What you need to do: According to the blog post on GitLab automation scripts, how often does issues_not_in_epics.rb run via a scheduled pipeline?

Exercise text:
At GitLab, engineering managers are no different and are constantly looking for ways to automate their work. I asked engineering managers at GitLab to share their automation scripts and their responses were overflowing.

From automating their 1:1 document creation, to integrating GitLab with Google Sheets, to writing utilities to provide executive summaries, GitLab team members take advantage of the rich API that GitLab provides to organize the mountains of information that they sort through on a regular basis.

For this blog post, I’m sharing a repo that contains just a few of the many scripts that our team members use. These scripts were originally written by engineering manager Rachel Nienaber. Rachel’s Infrastructure team is tasked with the exciting work of coordinating large scale infrastructure and code improvements. The work involves coordinating and sequencing lots of issues and epics, and ensuring the work gets done at just the right time and in the right order. Because of the breadth and scale of the work, she has created a handful of scripts that parse issues and epics in order to gain better visibility into the work that needs to be done.

In the repo, there are three scripts. I’ll provide a quick overview of the first two, and then dive into the code on the last one.

Issues not in epics

Since the Infrastructure team leans on epics to organize their issues, they also want to be able to organize work that may not be part of an epic. The issues_not_in_epics.rb script iterates through issues not in an epic and updates the description of a single hard-coded issue with a table summarizing those issues. The script is run on a daily basis via a scheduled pipeline. This ensures that issues do not slip through the cracks.

Epic summary

This script, epic_summary.rb, was written to solve the problem of having to look in multiple places to understand the status of each project. By grouping all status information into one place it’s easy to see what the team is working on, and what projects will be coming up next.

As input it takes a designated epic ID and updates the description of that epic by crawling sub-epics and extracting the following data from those epics:

  • The person responsible for delivering a sub-epic (at GitLab we use the term Directly Responsible Individual or DRI)
  • The latest status update for the epic as inputted by an engineer in an epic description
  • The number of sub-epics
  • Links to a board showing the issues constituting that epic

You can see an example of the output from the script on this epic.

Data extract:
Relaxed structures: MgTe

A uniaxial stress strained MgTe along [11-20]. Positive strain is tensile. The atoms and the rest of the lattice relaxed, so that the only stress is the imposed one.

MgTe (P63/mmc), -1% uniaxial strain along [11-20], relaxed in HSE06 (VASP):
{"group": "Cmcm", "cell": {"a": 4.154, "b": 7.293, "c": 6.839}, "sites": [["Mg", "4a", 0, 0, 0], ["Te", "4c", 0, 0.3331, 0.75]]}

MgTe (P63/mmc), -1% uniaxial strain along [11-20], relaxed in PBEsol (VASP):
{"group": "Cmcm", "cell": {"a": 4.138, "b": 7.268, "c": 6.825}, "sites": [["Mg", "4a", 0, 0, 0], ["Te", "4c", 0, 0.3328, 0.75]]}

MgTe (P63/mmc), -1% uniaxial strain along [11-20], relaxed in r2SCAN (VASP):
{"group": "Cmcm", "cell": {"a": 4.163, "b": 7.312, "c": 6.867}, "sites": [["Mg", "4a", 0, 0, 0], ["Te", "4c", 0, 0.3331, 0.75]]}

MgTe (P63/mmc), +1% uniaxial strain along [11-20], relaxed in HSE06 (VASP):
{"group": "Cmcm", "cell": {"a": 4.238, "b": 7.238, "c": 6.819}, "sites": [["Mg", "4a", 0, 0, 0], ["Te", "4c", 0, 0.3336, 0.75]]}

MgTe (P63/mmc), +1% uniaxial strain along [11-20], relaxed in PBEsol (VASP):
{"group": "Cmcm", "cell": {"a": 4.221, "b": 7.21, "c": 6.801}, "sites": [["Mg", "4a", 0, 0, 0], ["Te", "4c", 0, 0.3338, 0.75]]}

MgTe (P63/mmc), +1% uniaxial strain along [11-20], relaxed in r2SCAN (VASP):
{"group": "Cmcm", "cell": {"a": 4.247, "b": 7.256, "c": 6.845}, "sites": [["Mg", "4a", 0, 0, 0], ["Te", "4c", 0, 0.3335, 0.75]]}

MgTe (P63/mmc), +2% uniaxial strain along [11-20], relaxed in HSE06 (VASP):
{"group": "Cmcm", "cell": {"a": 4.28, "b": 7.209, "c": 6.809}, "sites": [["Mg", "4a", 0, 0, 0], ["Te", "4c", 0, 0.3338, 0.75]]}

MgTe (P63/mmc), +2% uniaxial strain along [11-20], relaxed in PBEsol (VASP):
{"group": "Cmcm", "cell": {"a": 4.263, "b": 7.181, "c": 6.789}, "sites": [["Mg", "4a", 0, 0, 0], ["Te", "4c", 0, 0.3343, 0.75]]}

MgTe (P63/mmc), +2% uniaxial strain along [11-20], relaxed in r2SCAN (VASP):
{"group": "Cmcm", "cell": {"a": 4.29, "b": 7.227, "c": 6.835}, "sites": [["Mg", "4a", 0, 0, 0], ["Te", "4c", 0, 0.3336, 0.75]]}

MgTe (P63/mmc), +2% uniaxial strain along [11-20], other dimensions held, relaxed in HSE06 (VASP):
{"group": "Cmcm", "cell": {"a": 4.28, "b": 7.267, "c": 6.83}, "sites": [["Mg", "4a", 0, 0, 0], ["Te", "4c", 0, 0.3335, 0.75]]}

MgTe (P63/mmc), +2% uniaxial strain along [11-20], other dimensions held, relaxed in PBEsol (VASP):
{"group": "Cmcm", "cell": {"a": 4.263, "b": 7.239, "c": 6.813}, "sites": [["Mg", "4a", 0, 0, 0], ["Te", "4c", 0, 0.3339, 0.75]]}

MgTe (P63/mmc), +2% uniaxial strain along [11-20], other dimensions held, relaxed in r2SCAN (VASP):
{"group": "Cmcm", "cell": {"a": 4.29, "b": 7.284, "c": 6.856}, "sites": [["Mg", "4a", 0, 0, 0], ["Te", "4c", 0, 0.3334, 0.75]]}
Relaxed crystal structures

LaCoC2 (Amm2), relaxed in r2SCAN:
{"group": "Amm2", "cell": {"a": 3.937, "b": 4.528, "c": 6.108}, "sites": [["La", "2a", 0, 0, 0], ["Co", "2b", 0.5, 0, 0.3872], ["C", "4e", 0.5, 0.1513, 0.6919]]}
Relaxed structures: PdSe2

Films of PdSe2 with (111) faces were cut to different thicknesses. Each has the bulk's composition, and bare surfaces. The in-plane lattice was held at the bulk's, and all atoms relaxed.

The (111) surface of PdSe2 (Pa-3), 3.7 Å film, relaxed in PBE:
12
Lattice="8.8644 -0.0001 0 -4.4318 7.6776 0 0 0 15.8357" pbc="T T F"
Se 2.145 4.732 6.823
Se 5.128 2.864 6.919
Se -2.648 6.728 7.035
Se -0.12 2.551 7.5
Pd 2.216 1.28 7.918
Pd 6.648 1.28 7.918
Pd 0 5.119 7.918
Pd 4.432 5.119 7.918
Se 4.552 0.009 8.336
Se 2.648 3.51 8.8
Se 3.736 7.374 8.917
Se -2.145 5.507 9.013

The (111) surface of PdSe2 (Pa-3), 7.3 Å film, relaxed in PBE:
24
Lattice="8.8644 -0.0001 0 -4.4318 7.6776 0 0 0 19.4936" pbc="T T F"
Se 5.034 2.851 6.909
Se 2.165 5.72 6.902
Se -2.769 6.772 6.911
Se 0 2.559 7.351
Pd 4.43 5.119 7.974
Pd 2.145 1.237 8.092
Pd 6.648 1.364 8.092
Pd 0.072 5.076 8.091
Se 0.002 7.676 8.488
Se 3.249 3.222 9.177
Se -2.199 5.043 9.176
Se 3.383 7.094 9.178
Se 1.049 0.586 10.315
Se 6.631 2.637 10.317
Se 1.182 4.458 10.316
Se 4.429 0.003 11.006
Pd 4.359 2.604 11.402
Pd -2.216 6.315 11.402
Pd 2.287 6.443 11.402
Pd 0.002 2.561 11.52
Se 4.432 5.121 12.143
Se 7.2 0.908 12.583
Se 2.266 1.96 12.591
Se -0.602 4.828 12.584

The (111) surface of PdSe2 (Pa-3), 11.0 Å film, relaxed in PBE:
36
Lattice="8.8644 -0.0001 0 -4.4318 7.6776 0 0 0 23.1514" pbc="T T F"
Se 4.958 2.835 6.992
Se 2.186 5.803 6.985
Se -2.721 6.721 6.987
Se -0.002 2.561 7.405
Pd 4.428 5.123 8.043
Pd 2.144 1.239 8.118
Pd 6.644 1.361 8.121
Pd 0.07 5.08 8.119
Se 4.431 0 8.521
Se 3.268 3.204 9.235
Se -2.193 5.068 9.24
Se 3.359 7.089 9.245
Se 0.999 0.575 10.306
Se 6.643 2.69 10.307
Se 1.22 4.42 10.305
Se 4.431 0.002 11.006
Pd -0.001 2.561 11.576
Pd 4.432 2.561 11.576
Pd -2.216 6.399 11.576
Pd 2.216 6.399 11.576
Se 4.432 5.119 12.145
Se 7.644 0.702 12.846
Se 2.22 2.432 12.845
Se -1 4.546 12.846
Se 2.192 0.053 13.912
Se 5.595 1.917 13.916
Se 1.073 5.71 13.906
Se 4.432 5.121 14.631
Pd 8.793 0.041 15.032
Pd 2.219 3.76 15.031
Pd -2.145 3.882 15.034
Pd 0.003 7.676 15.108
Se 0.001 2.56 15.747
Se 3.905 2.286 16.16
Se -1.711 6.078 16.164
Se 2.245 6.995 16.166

* * *

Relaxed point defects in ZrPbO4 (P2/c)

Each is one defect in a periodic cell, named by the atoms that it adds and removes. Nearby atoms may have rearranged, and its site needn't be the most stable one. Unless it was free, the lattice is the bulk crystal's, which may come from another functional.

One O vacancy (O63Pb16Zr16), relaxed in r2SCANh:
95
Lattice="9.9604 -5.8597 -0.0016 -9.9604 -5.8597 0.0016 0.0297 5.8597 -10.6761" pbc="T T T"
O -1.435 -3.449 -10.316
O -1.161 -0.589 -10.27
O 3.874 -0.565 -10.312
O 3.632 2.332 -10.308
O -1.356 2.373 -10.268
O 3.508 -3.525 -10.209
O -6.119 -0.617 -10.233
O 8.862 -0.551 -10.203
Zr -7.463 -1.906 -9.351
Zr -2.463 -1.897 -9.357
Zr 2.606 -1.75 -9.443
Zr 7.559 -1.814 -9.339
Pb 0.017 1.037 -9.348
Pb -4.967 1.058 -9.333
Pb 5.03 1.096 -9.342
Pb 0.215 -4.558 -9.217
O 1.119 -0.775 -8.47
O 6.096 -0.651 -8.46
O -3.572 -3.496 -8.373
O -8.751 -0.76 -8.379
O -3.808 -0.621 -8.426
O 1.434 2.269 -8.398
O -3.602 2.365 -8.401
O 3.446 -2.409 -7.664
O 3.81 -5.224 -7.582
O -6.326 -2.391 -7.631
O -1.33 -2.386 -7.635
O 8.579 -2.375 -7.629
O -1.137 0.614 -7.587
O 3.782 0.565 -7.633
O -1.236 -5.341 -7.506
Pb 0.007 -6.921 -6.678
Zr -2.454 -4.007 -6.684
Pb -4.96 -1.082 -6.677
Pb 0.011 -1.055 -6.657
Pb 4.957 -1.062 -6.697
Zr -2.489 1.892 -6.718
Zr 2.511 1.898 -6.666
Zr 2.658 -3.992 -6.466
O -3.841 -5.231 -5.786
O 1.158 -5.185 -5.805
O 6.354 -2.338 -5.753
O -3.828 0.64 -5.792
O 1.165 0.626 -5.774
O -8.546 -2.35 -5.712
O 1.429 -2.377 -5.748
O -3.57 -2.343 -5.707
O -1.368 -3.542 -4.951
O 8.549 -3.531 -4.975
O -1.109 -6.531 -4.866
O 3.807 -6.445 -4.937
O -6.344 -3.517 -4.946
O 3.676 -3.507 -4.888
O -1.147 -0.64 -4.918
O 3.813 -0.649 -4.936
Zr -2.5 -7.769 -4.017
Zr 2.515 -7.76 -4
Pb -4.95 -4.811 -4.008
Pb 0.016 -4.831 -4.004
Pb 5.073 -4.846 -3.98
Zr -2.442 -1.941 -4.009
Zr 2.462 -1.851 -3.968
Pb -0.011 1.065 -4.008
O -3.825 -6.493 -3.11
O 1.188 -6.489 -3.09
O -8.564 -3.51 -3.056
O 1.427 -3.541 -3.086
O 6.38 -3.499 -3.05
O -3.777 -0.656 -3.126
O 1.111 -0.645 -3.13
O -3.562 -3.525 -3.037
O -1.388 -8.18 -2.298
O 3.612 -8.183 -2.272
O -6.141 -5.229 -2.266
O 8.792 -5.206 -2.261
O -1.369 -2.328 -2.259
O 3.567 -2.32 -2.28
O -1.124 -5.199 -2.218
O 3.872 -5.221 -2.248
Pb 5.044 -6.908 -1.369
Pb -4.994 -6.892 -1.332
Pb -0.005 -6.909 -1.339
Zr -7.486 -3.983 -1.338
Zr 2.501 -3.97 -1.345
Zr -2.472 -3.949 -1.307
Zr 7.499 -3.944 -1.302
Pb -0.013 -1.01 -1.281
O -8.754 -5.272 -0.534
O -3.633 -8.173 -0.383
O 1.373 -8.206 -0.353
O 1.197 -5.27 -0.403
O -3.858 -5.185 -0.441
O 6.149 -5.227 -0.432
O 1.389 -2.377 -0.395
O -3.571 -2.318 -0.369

Answer space: On a daily basis.